(Beginning of GIVEN PASSAGE)

Gap Year Association: Trend Goes Beyond Malia Obama
The growing popularity of gap years, which received additional attention because of Malia Obama's decision to take one before she attends Harvard, highlights the reason why the American Gap Association exists. Here's how the group is working to expand interest in the practice.
When Malia Obama announced earlier this month that she will be taking a gap year before heading to Harvard, the president’s daughter highlighted the growth of a much larger trend.
Another sign of the trend’s increasing popularity with college-bound students is the existence of the American Gap Association, which does research on the practice of taking a year between high school and college as well as provides resources to and accredits gap-year programs that encourage travel and time for new experiences before diving into the rigors of college or the working world.
Founded in 2012, AGA also establishes and updates the standards that its accredited member organizations adhere to, educates people on the value of gap years, and provides information on financial resources that help students embark on this year of self-discovery.
In a recent interview with Travel Weekly, Ethan Knight, the founder and executive director of AGA, noted that the hardest part of taking a gap year is understanding what’s out there and what options are best for students.
“I had seen a lot of people say they were interested in a gap year, loved the concept, but they didn’t know what good gap year programs were,” Knight said.
That concern may be one of the reasons that gap-year programs are still looked at skeptically by many people in the United States. As The New York Times reports, gap years are far more popular in the U.K., where more than 200,000 students engage in this practice, than in the U.S., where 30,000 students partake in the trend.
One change that’s boosting the idea, according to Knight, is the fact that many schools are treating gap years less as a detriment to their bottom line and more as a benefit for students. Indeed, Knight says, schools like Washington, DC’s American University offer gap-year programs of their own.
“It used to be that we would always advise [students to] apply to school, get accepted, defer and don’t mention that you’re taking a gap year until you have that letter of acceptance in your hand,” Knight told Travel Weekly. “What we’re seeing now is that trend is shifting. Students are being encouraged to actually say during the application process that they are taking a gap year.”

(End of GIVEN PASSAGE)

PROBLEM TO SOLVE
According to the article on gap years, how many students take part in gap years in the U.K. and how many in the U.S.?

(Beginning of DATASET EXCERPTS)

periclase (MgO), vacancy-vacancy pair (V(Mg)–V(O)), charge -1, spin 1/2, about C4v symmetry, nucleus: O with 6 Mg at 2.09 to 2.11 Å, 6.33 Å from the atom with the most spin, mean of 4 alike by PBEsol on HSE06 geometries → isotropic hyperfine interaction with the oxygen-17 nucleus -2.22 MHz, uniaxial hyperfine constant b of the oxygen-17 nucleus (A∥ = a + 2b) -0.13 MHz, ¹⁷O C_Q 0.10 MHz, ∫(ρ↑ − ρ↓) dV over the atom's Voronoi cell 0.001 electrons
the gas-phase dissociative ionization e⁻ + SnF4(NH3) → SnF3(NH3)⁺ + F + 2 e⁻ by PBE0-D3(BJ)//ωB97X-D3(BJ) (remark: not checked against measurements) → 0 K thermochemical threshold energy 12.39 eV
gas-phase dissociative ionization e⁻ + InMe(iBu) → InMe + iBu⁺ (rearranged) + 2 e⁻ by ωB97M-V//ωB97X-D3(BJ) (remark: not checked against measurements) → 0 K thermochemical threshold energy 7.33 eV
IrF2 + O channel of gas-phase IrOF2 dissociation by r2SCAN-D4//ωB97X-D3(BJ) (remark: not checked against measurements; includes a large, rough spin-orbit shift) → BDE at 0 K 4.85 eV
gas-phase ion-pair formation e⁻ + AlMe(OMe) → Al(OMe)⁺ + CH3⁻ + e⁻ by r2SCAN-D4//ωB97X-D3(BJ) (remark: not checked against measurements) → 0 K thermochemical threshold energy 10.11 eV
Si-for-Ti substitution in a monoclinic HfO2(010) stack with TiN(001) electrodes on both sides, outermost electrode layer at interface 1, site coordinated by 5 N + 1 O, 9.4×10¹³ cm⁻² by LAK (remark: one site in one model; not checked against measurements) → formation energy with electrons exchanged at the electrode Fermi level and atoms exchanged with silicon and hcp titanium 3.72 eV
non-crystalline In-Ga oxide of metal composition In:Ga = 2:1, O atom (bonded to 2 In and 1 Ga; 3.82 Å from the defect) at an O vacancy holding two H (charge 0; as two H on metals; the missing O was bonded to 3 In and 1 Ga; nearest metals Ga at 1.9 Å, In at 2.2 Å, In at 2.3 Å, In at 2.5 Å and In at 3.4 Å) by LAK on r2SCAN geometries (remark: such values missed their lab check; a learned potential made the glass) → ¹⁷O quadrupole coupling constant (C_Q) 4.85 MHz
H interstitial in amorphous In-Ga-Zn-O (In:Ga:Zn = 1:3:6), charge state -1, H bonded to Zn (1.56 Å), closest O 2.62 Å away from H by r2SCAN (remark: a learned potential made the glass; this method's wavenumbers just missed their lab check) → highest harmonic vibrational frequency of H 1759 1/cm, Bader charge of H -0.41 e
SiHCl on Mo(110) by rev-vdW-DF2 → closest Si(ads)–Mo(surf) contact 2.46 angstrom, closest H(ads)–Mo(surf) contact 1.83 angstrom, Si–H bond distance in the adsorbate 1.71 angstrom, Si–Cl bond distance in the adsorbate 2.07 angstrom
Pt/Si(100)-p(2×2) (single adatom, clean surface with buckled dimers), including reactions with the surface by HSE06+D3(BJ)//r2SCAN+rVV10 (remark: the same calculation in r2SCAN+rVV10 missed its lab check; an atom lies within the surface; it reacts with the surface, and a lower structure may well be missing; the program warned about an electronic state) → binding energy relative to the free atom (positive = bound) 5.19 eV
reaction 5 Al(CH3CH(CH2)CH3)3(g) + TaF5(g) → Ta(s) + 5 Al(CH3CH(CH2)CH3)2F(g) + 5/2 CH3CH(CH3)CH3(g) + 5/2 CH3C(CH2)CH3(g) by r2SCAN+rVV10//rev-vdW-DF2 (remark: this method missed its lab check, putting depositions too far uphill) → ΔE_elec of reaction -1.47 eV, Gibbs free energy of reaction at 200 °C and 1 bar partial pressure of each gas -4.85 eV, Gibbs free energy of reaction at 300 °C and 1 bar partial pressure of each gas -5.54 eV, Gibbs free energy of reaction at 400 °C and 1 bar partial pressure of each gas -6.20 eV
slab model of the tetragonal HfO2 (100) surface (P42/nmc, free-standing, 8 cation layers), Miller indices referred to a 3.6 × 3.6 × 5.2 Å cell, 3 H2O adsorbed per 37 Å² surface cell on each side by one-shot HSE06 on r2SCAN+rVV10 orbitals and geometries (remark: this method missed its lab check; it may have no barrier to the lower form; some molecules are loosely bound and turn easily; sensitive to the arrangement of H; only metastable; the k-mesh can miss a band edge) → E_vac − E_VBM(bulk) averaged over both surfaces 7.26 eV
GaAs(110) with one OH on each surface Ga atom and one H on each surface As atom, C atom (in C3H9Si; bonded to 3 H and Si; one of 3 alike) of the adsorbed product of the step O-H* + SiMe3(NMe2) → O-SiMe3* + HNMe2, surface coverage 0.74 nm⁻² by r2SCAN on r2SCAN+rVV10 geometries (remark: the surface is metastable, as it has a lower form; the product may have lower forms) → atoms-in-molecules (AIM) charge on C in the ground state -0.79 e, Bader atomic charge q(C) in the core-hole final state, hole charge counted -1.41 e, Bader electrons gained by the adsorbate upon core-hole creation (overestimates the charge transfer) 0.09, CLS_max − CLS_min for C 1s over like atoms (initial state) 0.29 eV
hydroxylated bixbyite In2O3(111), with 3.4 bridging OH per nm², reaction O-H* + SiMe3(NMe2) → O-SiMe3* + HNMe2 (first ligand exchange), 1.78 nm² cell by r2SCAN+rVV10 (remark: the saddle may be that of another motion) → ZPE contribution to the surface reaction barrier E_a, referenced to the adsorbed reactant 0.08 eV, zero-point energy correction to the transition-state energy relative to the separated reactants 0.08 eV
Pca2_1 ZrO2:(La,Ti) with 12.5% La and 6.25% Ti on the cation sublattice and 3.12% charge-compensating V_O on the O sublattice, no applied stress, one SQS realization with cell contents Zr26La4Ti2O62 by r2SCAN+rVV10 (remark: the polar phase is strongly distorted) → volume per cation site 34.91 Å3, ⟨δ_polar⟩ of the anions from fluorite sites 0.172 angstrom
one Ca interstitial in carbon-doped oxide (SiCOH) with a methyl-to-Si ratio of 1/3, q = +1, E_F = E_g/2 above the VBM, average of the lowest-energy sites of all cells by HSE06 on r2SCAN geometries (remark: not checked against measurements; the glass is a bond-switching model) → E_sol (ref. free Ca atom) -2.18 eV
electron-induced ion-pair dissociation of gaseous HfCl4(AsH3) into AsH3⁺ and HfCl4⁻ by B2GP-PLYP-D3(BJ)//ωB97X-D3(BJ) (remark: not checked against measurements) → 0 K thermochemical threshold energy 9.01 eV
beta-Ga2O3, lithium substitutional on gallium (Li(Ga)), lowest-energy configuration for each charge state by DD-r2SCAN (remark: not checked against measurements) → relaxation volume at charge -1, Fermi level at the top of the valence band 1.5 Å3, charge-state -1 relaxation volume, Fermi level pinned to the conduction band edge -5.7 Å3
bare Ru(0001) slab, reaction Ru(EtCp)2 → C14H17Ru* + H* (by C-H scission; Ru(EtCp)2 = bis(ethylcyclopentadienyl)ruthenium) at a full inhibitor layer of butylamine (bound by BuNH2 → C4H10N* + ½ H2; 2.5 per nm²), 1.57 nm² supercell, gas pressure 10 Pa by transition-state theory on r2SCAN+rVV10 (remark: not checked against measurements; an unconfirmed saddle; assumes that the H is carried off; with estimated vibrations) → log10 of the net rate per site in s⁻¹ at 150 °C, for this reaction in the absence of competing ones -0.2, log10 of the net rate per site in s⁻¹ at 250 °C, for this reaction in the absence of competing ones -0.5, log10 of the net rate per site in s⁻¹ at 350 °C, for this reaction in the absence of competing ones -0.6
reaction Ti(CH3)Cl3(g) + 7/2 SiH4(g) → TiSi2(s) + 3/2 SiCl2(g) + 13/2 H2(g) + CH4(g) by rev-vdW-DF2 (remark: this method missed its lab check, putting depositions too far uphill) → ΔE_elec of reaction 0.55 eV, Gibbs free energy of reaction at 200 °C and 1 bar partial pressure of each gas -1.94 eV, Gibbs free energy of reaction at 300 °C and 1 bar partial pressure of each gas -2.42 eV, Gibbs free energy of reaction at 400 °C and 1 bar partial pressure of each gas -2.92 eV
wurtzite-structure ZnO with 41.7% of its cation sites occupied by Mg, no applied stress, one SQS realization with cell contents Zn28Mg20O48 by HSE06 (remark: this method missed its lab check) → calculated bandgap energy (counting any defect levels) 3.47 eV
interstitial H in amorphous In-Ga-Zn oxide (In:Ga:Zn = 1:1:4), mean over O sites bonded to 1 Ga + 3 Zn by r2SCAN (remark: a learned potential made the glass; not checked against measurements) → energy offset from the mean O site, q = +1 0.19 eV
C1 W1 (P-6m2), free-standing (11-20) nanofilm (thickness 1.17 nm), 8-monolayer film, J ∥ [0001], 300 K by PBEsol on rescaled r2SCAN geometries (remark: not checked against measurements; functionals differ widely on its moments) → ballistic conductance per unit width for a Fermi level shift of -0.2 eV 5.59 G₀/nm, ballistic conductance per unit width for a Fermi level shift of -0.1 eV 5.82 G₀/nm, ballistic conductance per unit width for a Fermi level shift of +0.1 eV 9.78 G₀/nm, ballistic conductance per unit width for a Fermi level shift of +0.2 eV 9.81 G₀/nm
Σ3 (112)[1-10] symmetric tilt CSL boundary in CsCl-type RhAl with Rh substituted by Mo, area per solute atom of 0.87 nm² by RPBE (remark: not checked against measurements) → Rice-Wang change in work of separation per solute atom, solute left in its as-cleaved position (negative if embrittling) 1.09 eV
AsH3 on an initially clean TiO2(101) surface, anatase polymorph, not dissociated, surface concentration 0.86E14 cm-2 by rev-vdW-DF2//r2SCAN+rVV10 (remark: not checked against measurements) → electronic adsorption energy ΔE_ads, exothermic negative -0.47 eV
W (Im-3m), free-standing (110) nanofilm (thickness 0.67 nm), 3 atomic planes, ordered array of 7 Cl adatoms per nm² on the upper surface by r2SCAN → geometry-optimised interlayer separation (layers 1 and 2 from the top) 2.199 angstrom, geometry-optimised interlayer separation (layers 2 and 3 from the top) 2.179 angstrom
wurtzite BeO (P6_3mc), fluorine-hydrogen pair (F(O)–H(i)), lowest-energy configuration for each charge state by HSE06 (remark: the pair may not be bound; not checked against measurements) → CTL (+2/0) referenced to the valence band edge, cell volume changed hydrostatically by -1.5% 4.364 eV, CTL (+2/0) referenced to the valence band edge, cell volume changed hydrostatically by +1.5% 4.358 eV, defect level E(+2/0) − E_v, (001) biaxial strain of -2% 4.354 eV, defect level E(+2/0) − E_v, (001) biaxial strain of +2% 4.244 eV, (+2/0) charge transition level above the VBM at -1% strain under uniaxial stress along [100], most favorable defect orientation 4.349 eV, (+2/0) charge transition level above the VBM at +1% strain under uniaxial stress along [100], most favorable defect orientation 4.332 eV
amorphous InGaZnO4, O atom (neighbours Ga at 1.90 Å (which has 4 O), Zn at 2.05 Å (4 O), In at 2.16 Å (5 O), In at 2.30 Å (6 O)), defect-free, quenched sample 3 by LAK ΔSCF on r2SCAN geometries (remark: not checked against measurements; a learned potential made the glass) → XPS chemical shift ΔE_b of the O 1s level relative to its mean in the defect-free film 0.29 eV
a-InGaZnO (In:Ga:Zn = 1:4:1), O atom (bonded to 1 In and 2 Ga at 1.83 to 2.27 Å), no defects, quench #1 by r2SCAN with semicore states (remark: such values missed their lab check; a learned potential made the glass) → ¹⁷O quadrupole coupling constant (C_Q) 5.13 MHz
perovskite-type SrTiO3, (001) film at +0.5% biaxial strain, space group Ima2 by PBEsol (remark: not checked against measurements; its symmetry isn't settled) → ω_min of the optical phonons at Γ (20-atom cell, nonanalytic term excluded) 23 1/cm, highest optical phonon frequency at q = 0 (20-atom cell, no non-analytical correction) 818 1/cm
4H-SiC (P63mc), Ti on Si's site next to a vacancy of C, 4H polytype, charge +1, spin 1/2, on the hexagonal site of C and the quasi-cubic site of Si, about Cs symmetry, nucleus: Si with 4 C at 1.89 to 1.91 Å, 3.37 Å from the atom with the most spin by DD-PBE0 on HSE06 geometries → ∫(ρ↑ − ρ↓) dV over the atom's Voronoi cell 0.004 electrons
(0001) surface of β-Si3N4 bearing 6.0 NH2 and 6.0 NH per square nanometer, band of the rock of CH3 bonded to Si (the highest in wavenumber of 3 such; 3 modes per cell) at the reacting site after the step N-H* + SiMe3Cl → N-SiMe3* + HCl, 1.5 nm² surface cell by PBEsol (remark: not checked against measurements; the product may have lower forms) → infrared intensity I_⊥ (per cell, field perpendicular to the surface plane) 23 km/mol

(End of DATASET EXCERPTS)
(Beginning of DATASET EXCERPTS)

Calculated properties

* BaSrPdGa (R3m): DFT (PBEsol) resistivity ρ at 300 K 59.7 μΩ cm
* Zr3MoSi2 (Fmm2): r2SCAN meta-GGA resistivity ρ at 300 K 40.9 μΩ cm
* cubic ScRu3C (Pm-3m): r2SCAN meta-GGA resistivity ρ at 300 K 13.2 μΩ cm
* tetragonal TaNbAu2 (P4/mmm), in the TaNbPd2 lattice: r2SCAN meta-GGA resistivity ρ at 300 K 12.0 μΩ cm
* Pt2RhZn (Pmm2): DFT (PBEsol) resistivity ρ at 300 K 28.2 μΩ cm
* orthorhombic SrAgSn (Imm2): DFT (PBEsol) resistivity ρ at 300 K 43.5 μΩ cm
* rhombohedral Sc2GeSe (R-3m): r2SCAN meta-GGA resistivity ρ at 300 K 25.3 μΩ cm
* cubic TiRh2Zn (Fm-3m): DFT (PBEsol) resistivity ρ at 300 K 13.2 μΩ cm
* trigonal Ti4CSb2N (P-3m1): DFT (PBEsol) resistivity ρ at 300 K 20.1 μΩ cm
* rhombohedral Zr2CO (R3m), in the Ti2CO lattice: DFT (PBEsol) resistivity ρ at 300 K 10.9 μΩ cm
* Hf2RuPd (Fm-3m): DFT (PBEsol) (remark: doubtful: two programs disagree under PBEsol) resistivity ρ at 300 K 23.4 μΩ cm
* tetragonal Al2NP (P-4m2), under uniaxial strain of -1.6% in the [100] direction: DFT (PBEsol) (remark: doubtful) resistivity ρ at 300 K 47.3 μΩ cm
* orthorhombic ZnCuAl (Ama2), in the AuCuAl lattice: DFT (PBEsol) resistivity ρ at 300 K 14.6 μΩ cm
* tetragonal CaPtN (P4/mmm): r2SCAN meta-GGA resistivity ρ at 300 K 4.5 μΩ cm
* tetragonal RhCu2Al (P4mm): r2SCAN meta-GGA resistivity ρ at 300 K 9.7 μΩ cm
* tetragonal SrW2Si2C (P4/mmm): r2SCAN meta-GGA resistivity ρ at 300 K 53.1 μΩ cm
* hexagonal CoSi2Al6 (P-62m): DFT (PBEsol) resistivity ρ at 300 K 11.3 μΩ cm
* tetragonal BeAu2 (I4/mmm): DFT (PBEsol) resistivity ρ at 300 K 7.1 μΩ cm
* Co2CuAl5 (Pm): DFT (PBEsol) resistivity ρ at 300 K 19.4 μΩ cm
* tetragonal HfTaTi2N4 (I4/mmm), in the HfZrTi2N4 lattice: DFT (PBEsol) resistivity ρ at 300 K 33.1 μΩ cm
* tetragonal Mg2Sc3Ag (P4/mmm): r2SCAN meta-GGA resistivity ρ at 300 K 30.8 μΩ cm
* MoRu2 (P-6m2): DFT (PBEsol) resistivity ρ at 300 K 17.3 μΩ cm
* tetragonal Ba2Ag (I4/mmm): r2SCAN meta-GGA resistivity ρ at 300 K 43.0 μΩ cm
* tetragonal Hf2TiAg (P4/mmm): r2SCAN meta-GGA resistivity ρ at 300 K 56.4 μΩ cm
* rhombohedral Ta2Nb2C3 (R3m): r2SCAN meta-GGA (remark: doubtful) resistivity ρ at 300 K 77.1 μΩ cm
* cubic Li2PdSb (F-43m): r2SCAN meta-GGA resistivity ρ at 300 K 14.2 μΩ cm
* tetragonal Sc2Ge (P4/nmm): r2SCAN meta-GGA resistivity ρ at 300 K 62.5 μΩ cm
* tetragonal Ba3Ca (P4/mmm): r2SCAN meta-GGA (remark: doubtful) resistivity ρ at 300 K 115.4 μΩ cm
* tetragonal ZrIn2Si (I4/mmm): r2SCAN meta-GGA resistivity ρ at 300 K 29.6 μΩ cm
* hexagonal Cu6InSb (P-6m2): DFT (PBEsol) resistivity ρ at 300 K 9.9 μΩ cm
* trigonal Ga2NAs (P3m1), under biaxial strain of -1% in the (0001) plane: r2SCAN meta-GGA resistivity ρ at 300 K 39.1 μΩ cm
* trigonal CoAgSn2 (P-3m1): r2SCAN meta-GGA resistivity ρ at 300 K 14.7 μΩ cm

(End of DATASET EXCERPTS)

OUTPUT
More than 200,000 students in the U.K. and 30,000 in the U.S.